Boeing and EADS were assessed on how well their respective aircraft met 372 mandatory war-fighting requirements in a “best value” evaluation that took account of the aircraft’s basic price as well as “total life-cycle cost,” including fuel efficiency, combat mission refueling effectiveness and military construction expenses.

“This was a spirited competition, with both offerers acquitting themselves well,” said Air Force Secretary Michael Donley.

Dennis Muilenburg, chief of Boeing’s Defense, Space and Security unit, told reporters last night during a conference call that the bid leveraged the company’s production efficiencies and logistics support.
‘Efficient’ and ‘Reliable’

“If you look at the overall criteria, it was life-cycle costs, our ability to deliver long-term support, not only taking advantage of our efficient production capacity but also the fact that our 767-based airframe is very efficient, very reliable, very maintainable,” Muilenburg said.

“That results in advantages of overall” fuel consumption and lower military construction costs, he said.

Muilenburg declined to discuss the per-aircraft price except to say that “we submitted an aggressive but responsible bid that will allow us to execute the program while still creating value for our shareholders.”

“We think we found the right balance,” he said.

EADS had been bullish about winning the order, saying its A330 airliner-based model offered greater capacity than Boeing’s 767 model because it was larger.

EADS’s Airbus unit has beaten Boeing in bids to supply the U.K. and Australia with refueling planes.
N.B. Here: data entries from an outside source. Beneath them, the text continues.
Computed values

| compound | space group | case | expt. | theory | remark | result |
|---|---|---|---|---|---|---|
| VSiP | P4/nmm | on the lattice of TaSiP | - | DFT (PBEsol) | - | mean density of states in a window of roughly ±0.2 eV centred on EF 0.297 states/eV per atom; Hill shear modulus 87.12 GPa; Hill Young's modulus EH 199.9 GPa; elastic stiffness coefficient c11 240.8 GPa; elastic stiffness coefficient c12 42.86 GPa; elastic stiffness coefficient c13 12.78 GPa |
| rock-salt barium monoxide | Fm-3m | - | smallest direct gap 3.98 eV (NaCl type, single crystal, 2 K, direct gap at X point) | r²SCAN0 | - | theoretical Eg^dir 4.215 eV |
| Sn6CuTe2 | P-62m | - | - | SG4 | - | mean density of states in a window of roughly ±0.2 eV centred on EF 0.477 states/eV per atom |
| Pb₃HgZn₃S₇ (lead mercury zinc sulfide) | R3m | - | - | DFT (r2SCAN) | - | me* 0.87 m_e |
| Sr₃Al₂Ge₂ (strontium aluminum germanide) | Immm | - | - | DFT (PBEsol) | - | mean density of states in a window of roughly ±0.2 eV centred on EF 0.296 states/eV per atom |
| intermetallic Ru₄Ni₅Pt | Amm2 | - | - | DFT (r2SCAN) | - | cell volume per atom 12.2 Å3/atom |
| RbErS₂ (rubidium erbium sulfide) | R-3m | - | - | LDA (VWN) | - | magnetization M 0.75 Bohr magnetons per atom |
| AlGa₄NP₄ | R3m | (0001) in-plane biaxial strain of -1.5% | - | hybrid DFT (HSE06) | - | cell volume per atom 17.9 Å3/atom |
| Ag₂HgGeS₂Te₂ | Fmm2 | - | - | DFT (r2SCAN) | - | cell volume per atom 27.7 Å3/atom |
| FeS₆F₂ | P-1 | FM state | - | hybrid DFT (HSE06) | - | theoretical energy band gap 2.51 eV |
| Fe₆C₃N₂ | R-3m | at 6 GPa | - | DFT (PBEsol) | - | mean density of states in a window of roughly ±0.4 eV centred on EF 0.757 states/eV per atom |
| NiTiO₃ (nickel(II) titanate) | R32 | ε_biax = -4.5% in the (0001) plane, all other strains zero | unstrained NiTiO3 (R-3): saturation moment per atom 0.446 μB (in a saturating field, 1.5 K, pulsed-field magnetisation) | hybrid DFT (HSE06) | not the ground state | magnetization M 0.40 Bohr magnetons per atom |
| LiGe₂P₃ | Imm2 | - | - | PET-OMAD-S (machine-learned potential) | without LO-TO splitting | highest Γ-point phonon frequency 454 cm^-1 |
| Ba2BiTaO6 | Amm2 | - | - | rSCAN | doubtful: it includes the strain energy of another functional's geometry | ΔHf -2.69 eV per atom |
| V₂Se₃Te | P-6m2 | - | - | r²SCAN+rVV10 | - | mean density of states in a window of roughly ±0.4 eV centred on EF 0.321 states/eV per atom; DOS spin polarization near EF 7.92 %; largest on-site spin moment 1.188 μB |
| Pb₃Hg₂S₃Te₂ | I-4m2 | - | - | PET-MAD-S 1.6 (machine-learned potential) | - | ΔHf -0.29 eV per atom |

It also won aircraft contests in Saudi Arabia and the United Arab Emirates, while Boeing was selected in Japan and Italy.
Cost-Cutting Efforts

The victory came amid moves by Boeing to redesign its 767 production line to cut costs in an attempt to outbid EADS, saying its aircraft would have lower overall production and maintenance expenses.

“The low-ownership-cost message clearly had its appeal in these budget-constrained times,” the Teal Group’s Aboulafia said. “But EADS’s supporters will do their best to try to stall this contract and to make a split-buy an acceptable alternative.”
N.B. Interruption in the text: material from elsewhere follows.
DFT results

[r²SCAN] (101) tetragonal CoFeSrGe2 surface [I-4m2, No. 119], top layer half a layer of Sr, then Fe and, on the other side, top layer half a layer of Sr, then Co: γ_avg = 1.22 J/m², mean tensile surface stress averaged over in-plane directions = 0.4 N/m
[r²SCAN] (11-20) hexagonal SnNiSc surface [P-62m, No. 189], top layer 2 Sc, then Sn and, on the other side, top layer Sc, then 3 Ni: γ_avg = 1.55 J/m², mean tensile surface stress averaged over in-plane directions = 0.3 N/m
[r²SCAN] RuIn3 [P42/mnm], (001) surface, ending in RuIn over In and, on the other side, ending in In over In: γ_avg = 1.29 J/m², mean tensile surface stress averaged over in-plane directions = 0.8 N/m
[r²SCAN] (110) tetragonal MnW2B2 surface [P4/mbm, No. 127], top layer half a layer of B, then W and, on the other side, top layer half a layer of B, then W2B2: γ_avg = 3.56 J/m², mean tensile surface stress averaged over in-plane directions = 3.3 N/m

The consensus among industry analysts and Washington, D.C.- based research institute observers was that EADS would win, said Byron Callan, a defense analyst with Capital Alpha Partners LLC. “With the win, Boeing erases the market share it has lost in recent years to Airbus in global tankers,” he said.
Boeing as Underdog

In a Feb. 22 note to clients, Deutsche Bank aerospace analyst Myles Walton said: “Boeing seems to be presenting itself as the underdog, which is either managing expectations or they are the underdog and want to ensure political supporters are preparing to fight a loss.”

“In either case, we expect stock reaction could be a couple dollars upside on a win and a modest downside move on a loss,” Walton said.

Asked during a Dec. 1 interview about the relative value of the tanker program to Boeing’s defense business, Muilenburg said: “In terms of our overall business base, it’s not a needle-mover for us. It’s important to us, but it’s not something we are dependent on.”

Boeing’s first attempt at the contract was derailed in 2004 by a scandal involving former top Air Force procurement official Darleen Druyun and then-Boeing Chief Financial Officer Michael Sears.

Sears was sentenced to four months in prison for offering Druyun a job in October 2002, during the initial tanker negotiations. She was hired in January 2003. Druyun was sentenced to nine months in prison.

The second attempt was postponed by Defense Secretary Robert Gates in September 2008 to review the competition’s criteria and leave the decision to the next administration.

Boeing successfully protested the tanker award that February to Northrop Grumman Corp. and EADS.